• _Problem to work on_
According to the forum thread on Splunk fields and sed replacement, what result does the search with "s/abc/def/g" give?

[Opening Excerpted text section]

Would this count as a calculated field, this is all I see in the props.conf currently for this particular field.
FIELDALIAS-query = questionname AS query
That is a field alias, not calculated field. Based on this information, I assume that questionname is in raw events. Do you see any event with questionname and "abc"? I understand the need to anonymize data. But you need to describe your data characteristics accurately. What is the data format? Key-value pair? JSON? XML? Freehand? Given a snippet of raw event, how is Splunk supposed to know how to populate questionname?
Also, does the test query return any events?
Hi @secphilomath1
Without seeing the original event it is hard to know for certain but I suspect that you simply need to add the global (g) field to the sed command. Without it only the first match will be switched.
For example...
| makeresults
| eval _raw="dummy event: abc query=abc"
| rex mode=sed "s/abc/def/"
Result: "dummy event: def query=abc"
| makeresults
| eval _raw="dummy event abc query=abc"
| rex mode=sed "s/abc/def/g"
Result: "dummy event: def query=def"
Ok, using the original data, here is a result that works.....
| makeresults
| eval _raw="(3)www(6)google(2)ca(0)"
| rex mode=sed "s/\(.*?\)/./g s/^\.+(\s+)?// s/\.$//"
I get
www.google.ca

[Closing Excerpted text section]
[Opening Input data section]

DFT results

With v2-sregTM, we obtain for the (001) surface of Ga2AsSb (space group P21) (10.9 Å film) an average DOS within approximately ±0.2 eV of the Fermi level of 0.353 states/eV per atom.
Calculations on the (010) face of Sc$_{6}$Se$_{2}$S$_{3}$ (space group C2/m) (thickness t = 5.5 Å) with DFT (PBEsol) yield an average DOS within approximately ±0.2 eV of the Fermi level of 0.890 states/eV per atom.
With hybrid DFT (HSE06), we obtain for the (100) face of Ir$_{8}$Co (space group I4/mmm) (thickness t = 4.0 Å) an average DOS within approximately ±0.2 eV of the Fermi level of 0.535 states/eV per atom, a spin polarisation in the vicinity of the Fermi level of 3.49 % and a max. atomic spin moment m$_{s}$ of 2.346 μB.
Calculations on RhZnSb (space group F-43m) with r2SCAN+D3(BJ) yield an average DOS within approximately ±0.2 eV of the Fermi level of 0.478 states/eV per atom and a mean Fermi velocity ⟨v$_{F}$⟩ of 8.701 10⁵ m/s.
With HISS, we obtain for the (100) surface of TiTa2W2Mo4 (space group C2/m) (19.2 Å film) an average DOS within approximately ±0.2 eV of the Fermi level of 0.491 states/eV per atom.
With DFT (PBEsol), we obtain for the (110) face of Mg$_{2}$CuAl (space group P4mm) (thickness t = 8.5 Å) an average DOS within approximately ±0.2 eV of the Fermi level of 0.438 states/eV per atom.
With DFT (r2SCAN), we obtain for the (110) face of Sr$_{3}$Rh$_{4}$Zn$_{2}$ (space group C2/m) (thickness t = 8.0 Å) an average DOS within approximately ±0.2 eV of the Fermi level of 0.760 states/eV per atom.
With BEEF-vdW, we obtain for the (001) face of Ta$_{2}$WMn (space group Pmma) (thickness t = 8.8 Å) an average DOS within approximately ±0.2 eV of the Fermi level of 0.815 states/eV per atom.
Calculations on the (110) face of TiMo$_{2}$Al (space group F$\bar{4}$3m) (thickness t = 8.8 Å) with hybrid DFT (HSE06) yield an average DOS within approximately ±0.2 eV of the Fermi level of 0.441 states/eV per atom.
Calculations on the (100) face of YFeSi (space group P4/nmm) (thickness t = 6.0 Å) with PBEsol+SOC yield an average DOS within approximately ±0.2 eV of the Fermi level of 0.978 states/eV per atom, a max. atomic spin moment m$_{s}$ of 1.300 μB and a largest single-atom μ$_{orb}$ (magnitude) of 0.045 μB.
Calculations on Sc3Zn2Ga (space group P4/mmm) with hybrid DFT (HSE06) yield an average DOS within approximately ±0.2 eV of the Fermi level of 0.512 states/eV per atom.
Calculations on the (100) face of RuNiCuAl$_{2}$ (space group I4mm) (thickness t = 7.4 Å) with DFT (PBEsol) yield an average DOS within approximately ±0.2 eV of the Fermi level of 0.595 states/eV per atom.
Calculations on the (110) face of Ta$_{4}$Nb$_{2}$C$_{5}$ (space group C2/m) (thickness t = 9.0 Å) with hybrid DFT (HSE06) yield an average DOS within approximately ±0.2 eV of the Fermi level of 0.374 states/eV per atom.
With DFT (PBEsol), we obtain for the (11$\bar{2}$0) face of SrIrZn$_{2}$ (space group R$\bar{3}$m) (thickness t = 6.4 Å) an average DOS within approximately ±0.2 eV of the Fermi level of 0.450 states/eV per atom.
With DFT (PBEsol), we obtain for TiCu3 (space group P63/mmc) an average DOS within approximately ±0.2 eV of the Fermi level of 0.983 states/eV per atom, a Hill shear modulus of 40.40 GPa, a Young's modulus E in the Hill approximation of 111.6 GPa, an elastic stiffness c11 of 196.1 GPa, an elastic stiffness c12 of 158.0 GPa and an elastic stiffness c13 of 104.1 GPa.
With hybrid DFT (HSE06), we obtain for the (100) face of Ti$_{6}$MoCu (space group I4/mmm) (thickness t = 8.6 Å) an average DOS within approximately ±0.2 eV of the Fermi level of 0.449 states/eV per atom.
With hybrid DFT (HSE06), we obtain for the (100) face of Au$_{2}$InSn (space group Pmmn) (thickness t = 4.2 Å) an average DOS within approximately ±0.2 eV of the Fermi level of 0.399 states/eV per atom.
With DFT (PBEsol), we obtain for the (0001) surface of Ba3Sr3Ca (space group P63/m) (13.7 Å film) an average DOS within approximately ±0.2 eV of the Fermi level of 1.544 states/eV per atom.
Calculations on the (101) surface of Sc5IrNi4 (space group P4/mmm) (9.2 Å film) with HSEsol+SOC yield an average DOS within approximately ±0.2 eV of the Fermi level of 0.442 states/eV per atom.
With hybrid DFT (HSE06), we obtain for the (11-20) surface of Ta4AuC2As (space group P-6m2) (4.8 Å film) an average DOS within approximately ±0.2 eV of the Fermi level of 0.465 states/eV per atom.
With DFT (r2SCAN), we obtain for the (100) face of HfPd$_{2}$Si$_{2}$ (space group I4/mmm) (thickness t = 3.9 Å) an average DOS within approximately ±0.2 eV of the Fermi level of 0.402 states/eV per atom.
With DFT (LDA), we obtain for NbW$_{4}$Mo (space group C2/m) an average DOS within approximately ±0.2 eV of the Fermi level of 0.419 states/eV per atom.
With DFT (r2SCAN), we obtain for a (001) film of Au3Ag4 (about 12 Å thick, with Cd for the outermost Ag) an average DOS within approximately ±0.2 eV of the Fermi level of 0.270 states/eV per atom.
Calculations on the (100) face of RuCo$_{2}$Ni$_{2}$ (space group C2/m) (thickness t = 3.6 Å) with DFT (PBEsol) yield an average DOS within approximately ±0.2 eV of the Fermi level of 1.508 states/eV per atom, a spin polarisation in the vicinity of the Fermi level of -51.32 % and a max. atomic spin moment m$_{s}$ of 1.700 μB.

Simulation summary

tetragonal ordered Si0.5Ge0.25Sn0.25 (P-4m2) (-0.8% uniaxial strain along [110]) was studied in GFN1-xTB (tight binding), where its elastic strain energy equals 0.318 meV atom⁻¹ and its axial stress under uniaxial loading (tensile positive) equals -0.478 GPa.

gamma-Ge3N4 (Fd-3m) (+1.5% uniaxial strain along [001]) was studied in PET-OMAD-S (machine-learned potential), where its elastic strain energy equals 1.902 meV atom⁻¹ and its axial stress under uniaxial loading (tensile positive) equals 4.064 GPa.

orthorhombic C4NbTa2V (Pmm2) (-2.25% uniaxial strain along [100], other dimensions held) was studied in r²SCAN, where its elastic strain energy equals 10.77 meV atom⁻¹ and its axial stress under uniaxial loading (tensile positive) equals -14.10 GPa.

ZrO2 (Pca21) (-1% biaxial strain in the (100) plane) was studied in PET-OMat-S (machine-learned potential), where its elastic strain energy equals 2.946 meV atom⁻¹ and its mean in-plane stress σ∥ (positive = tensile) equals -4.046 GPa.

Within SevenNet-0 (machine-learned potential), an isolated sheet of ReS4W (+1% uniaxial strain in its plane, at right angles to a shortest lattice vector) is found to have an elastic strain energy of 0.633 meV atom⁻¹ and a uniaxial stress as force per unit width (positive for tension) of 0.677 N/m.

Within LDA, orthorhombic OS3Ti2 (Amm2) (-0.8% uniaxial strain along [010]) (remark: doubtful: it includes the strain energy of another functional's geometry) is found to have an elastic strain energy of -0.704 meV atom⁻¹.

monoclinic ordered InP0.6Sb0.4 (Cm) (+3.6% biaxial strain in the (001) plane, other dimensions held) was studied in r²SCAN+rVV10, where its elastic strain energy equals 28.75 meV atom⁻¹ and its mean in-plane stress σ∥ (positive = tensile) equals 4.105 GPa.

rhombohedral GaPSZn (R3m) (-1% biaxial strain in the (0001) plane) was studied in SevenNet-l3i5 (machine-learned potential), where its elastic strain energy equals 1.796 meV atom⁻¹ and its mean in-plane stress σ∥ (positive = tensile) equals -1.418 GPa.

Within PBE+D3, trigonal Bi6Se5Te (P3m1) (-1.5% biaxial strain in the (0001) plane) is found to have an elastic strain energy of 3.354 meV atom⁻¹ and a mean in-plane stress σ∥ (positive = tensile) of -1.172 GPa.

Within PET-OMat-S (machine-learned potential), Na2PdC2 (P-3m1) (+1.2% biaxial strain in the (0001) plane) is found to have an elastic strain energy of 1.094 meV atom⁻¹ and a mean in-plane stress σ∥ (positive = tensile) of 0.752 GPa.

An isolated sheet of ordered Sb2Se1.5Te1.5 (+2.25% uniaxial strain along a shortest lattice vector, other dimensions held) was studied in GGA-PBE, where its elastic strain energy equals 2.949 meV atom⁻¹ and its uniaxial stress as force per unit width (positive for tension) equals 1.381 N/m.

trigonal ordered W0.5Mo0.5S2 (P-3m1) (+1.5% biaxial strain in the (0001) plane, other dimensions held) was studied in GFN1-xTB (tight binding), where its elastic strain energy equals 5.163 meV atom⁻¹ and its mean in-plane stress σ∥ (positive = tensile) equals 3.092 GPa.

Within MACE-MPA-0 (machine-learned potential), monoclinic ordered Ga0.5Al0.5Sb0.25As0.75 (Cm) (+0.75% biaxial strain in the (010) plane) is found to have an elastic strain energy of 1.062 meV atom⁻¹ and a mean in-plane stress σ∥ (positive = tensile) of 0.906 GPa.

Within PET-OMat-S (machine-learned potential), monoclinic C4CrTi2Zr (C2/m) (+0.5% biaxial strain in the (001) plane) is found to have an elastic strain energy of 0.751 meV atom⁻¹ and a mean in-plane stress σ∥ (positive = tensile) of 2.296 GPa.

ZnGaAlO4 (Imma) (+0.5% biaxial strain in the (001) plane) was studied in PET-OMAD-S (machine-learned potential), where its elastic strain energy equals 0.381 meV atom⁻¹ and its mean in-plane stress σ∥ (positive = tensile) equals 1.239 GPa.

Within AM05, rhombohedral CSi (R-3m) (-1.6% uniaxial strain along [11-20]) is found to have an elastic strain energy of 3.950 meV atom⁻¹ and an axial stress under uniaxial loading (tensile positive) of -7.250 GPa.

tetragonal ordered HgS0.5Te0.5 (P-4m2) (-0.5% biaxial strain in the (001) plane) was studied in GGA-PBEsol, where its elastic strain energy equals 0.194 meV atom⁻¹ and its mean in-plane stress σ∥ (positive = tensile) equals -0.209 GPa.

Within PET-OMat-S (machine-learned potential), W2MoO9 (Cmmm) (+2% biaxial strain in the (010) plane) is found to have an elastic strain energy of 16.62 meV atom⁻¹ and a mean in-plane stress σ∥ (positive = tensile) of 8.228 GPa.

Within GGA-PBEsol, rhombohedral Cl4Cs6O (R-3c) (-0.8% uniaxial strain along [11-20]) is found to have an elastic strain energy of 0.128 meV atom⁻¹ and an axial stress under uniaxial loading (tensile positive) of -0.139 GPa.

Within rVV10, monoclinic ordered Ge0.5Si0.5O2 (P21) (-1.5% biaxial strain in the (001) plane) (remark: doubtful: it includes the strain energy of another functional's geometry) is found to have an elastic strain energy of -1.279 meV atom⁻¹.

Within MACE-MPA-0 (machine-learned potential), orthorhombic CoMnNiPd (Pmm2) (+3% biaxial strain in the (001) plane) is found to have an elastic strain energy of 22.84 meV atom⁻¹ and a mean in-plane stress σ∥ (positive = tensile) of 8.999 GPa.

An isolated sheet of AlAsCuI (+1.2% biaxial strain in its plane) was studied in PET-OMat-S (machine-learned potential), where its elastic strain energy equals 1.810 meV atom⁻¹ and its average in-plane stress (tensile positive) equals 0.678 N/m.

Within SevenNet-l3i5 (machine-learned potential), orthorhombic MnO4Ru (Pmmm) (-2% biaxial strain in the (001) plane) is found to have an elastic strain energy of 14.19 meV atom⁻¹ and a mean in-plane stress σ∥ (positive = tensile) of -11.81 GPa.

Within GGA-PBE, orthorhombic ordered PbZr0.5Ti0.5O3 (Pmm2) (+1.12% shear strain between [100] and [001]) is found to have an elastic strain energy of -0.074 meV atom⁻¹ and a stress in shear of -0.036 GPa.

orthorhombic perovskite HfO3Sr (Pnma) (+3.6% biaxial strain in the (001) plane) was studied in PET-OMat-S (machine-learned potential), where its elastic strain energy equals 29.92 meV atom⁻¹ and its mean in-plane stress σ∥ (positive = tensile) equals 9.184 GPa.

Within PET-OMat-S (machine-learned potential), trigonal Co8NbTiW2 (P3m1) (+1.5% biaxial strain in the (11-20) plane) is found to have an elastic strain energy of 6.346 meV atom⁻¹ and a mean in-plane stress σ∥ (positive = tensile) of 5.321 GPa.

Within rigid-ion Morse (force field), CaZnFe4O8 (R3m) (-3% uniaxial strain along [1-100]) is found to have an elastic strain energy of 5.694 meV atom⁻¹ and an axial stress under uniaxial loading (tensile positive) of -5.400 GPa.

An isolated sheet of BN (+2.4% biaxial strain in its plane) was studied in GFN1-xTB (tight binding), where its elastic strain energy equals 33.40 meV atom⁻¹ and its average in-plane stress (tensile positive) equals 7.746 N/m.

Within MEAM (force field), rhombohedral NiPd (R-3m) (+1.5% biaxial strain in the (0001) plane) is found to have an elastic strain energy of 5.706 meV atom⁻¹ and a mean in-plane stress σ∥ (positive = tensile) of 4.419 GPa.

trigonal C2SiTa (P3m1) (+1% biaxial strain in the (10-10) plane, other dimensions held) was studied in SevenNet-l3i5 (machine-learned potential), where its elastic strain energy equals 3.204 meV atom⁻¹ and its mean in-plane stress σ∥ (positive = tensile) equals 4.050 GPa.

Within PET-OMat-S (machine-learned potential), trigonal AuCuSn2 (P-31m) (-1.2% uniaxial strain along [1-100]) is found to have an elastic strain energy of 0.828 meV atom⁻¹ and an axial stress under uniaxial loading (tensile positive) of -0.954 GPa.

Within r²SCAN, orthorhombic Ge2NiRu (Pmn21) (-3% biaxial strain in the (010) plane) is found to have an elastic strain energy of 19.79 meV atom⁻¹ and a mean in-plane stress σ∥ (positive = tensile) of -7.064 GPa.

[Closing Input data section]

• _Response box_
"dummy event: def query=def"